Character: (Hears "no ham" as best match, "pepperoni" as first alternative) Did you say "no ham"?
User: No, pepperoni.
Character: (Still hears "no ham" as best match, but now offers first alternative) "Pepperoni"?
Similarly, you can keep a history of common substitution errors and if a particular error is frequent, offer the alternative the first time.
In any recognition error situation, avoid blaming the user. If the character suggests or even implies that the user is to blame, or the character seems indifferent to the error, the user may become offended. Here also, carefully choose wording that explicitly accepts responsibility, is appropriate to the situation, and uses variety to create a more natural response. When expressing an apology, avoid ambiguous words like "oops" or "uh-oh" that could be interpreted as blaming the user. Instead, use phrases like "I'm sorry" or "My mistake." Repeated or more serious errors might use a more elaborate apology like "I am really sorry about that." Also consider the personality of the character when determining the type of response. Another option is to blame an external situation. Comments such as, "Boy, it's noisy out there," take the blame away from the user and the character. Reminding the user of the cooperative nature of the interaction may be helpful as well: consider phrases such as, "Let's see what we can do to make this work."
Microsoft Agent also supports some automatic feedback for recognition. When an utterance is detected, the Listening Tip displays the voice text of the best match heard.
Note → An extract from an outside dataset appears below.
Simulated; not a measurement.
{"formula": "Ag2Pd3Te8", "space_group": "C2/m", "property": "plasma frequency and Fermi velocity", "method": {"name": "r²SCAN+rVV10", "program": "The DFT code and BoltzTraP2 26.3.1", "known_error": "In our tests on 28 metals, its plasma frequencies missed the measured ones by 13% in the median and were mostly too high, most of all in the magnets Fe and FeSn, at 1.7 and 2.6 times the measured."}, "notes": ["BoltzTraP2 interpolated the bands from 1371 irreducible k-points. The sums over the Fermi surface are at 300 K, without spin–orbit coupling. The plasma frequency is Drude's, unscreened. All electrons are taken to have one mean free path λ, which isn't calculated. Correlations that make electrons heavier are left out."], "structure": {"cell": {"a": 11.136, "b": 8.065, "c": 7.589, "beta": 97.82}, "sites": [["Ag", "4i", 0.3086, 0, 0.9471], ["Pd", "2a", 0, 0, 0], ["Pd", "4h", 0, 0.2429, 0.5], ["Te", "4i", 0.134, 0, 0.366], ["Te", "4i", 0.37, 0, 0.5994], ["Te", "8j", 0.1178, 0.2311, 0.838]], "relaxed_in": "r²SCAN+rVV10", "starting_structure": "a calculated one from the Alexandria database"}, "values": {"plasma_frequency_eV": 2.77, "rms_fermi_velocity_1e5_m_per_s": 4.26, "resistivity_times_mean_free_path_1e-16_ohm_m2": 28.7, "lowest_plasma_frequency_eV": 2.29, "highest_plasma_frequency_eV": 3.04, "resistivity_times_mean_free_path_along_best_axis_1e-16_ohm_m2": 25.0, "resistivity_times_mean_free_path_along_worst_axis_1e-16_ohm_m2": 39.3}, "ground_state": {"method": "r²SCAN+rVV10", "program": "dft", "energy_above_hull_meV_per_atom": 70, "magnetic_order": "none"}, "notes_on_the_results": {"notes": ["The plasma frequency is 3.04 eV at 23° from the normal to the ab plane, 2.92 along b and 2.29 at 8° from [10−1], with a root mean square of 2.77. On their own k-mesh, these sums have 0.42 states per eV and atom at the Fermi level.", "The resistivity times λ is 25.0 × 10⁻¹⁶ Ω m² at 23° from the normal to the ab plane, 25.6 along b and 39.3 at 9° from [10−1], with a harmonic mean of 28.7."]}, "run_times": {"this_property": ["r²SCAN+rVV10 single point with band energies, 8 runs (13 atoms, 144 k-points): from 23 s (bands at 72 k-points) to 86 s (bands at 320 k-points) on 16 vCPUs, summing to 6.0 min.", "BoltzTraP2, band interpolation and Boltzmann transport, 4 runs (13 atoms, 6 bands): from 2 s (72 irreducible k-points) to 10 s (1,371 irreducible k-points) on 4 vCPUs (AMD EPYC), summing to 18 s.", "Together these used 96 vCPU-minutes."]}}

You can set your own text to display based on the confidence setting for a command you define.
Because of error potential, always require confirmation for any choices that have serious negative consequences and are irreversible. Naturally, you'll want to require confirmation when the results of an action could be destructive. However, consider also requiring confirmation for situations that abort any lengthy process or operation.